Tuesday, 16 November 2010

Editing: Green Screen....more problems.

As with transferring any clip to the timeline, the same is done to the green screen clips on iMovie. However, afterwards, if the background is an image it must be dragged and dropped over the green screen clip. Then, a box should appear with a list of actions, one of which is 'Green screen'. Click onto that, and the background should automatically fit itself above the green screen clip. If the background clip lasts longer than the green screen clip itself, we cut the edges of it to fit perfectly.

But, because our background as a video (the graffiti wall and the sea scape), we had to drop the background video into the timeline first, and then put the green screen footage on. After doing this, we found that the beach background looked like a tacky 80s video. The instruments, unexpectedly were also very shiny, which meant it reflected off the green screen, so when a background was placed over it, the reflective part of the drum kit would blend into the background. Thinner things such as hair would also disappear at times is the head was moving (moshing!), this included fine details on the instruments as well, or anything that was similar to the colour green - this only occurred with Alex's yellow-ish guitar, we made sure before green screen filming that no one was allowed to wear green.

(Click image to enlarge)

To improve the quality of the green screen we tried several solutions. We used other images, such as background test shots, but they seemed to remove other parts of our video footage (e.g. at one point some one's body disappeared into the background). Although plain backgrounds of white and green gave the best quality clip, we found they were too boring and defeated the point of having a green screen.

However, it was from this initial idea that we came up with the best solution. At time Jemma was editing the green screen, I was doodling ideas for digipak and magazine posters. For the sake of continuity, it was suggested that the drawing we were planning to use for our magazine poster should be scanned, coloured of photo shop, and used as the background for the green screen footage. The drawing itself was very caricatured, and with a bright, funky colour palette it could portray the quirky Ok Go music video vibes we were aiming for. This background would be linked to the Battery Point clips which had a graffiti background, but also provide a different change to real locations, hence giving us a variety. The main benefit of using the same drawing was also the fact that it would give a clear link between our music video and poster. (Pictures ARE worth a thousand words!)

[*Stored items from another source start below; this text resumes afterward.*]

{"formula": "atomic F adsorbed on bare anatase TiO2(001)", "case": "θ = 0.78 nm⁻²", "xc": "r²SCAN+rVV10", "remark": "not checked against measurements; the real surface's reconstruction is left out; a bond of the surface opens", "adsorbate binding energy Eb (more negative = stronger binding) [eV]": -3.12, "ΔE_ads relative to ½ F2(g) [eV]": -2.26}
{"formula": "AlMe3 adsorbed on α-cristobalite SiO2(101) with 4.9 Cl per nm²", "case": "molecular adsorption, coverage 0.61 nm⁻²", "xc": "RPBE-D3//r²SCAN+rVV10", "remark": "not checked against measurements; counts from the monomer, though the vapour can be largely dimers; at best metastable, as a reacted form is lower in r2SCAN+rVV10", "adsorbate binding energy Eb (more negative = stronger binding) [eV]": -0.31}
{"formula": "SiH3(NMe2) adsorbed on a free monolayer of MoS2, with one top S in 16 missing", "case": "coverage 0.72 per nm², intact", "xc": "HSE06-D3//r²SCAN+rVV10", "remark": "not checked against measurements", "adsorbate binding energy Eb (more negative = stronger binding) [eV]": -0.65}
{"formula": "adsorbed H2 on amorphous HfO2 at an OH coverage of 6.7 groups per nm²", "case": "molecular adsorption, coverage 0.84 nm⁻²", "xc": "RPBE-D3//r²SCAN+rVV10", "remark": "not checked against measurements; one small patch, and a learned potential made the glass", "adsorbate binding energy Eb (more negative = stronger binding) [eV]": -0.13}
{"formula": "HCOOH on Ru(0001)", "xc": "rev-vdW-DF2", "remark": "this method missed its lab check", "adsorption energy ΔE_ads (exothermic negative) [eV]": -0.84, "E_form (ref. H2O(g), CH4(g), H2(g)) [eV]": 1.13}
{"formula": "SiPh(OMe)3 adsorbed on Si(100)-(2×1), with one OH and one H on each dimer, and every OH on the same side of the row", "case": "molecular adsorption, coverage 0.42 nm⁻²", "xc": "HSE06-D3//r²SCAN+rVV10", "remark": "not checked against measurements", "adsorbate binding energy Eb (more negative = stronger binding) [eV]": -0.99}
{"formula": "Al(CH3)Br2 on Mo(111)", "xc": "optB88-vdW//rev-vdW-DF2", "remark": "the same calculation in rev-vdW-DF2 missed its lab check", "adsorption energy ΔE_ads (exothermic negative) [eV]": -3.61, "formation energy (reference phases: Al(s), HBr(g), CH4(g), H2(g)) [eV]": -5.36}
{"formula": "ZrCp(NMe2)3 adsorbed on β-Si3N4(0001) with 6.0 F and 6.0 NH per nm²", "case": "molecular adsorption, coverage 0.67 nm⁻²", "xc": "RPBE-D3//r²SCAN+rVV10", "remark": "not checked against measurements", "adsorbate binding energy Eb (more negative = stronger binding) [eV]": -0.65}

So... the doodle was made into a working A4 drawing, went over with fine-liner, erased clean, scanned into the computer, and put onto photo shop. There it was cleaned again using the lasso-tool which allowed em to erase large areas. Once the drawing was completely white and the contrast between black and white was increased, it was ready for colouring. For the green screen, we decided that a mix of bright, almost primary colours would be best, as opposed to a set of similar shades. We also made note to use less blue and black, because our band members were wearing those colours the most and we wanted to avoid them attaining chameleon attributes and become experts in camouflage (ahem...blending into the background..ahem).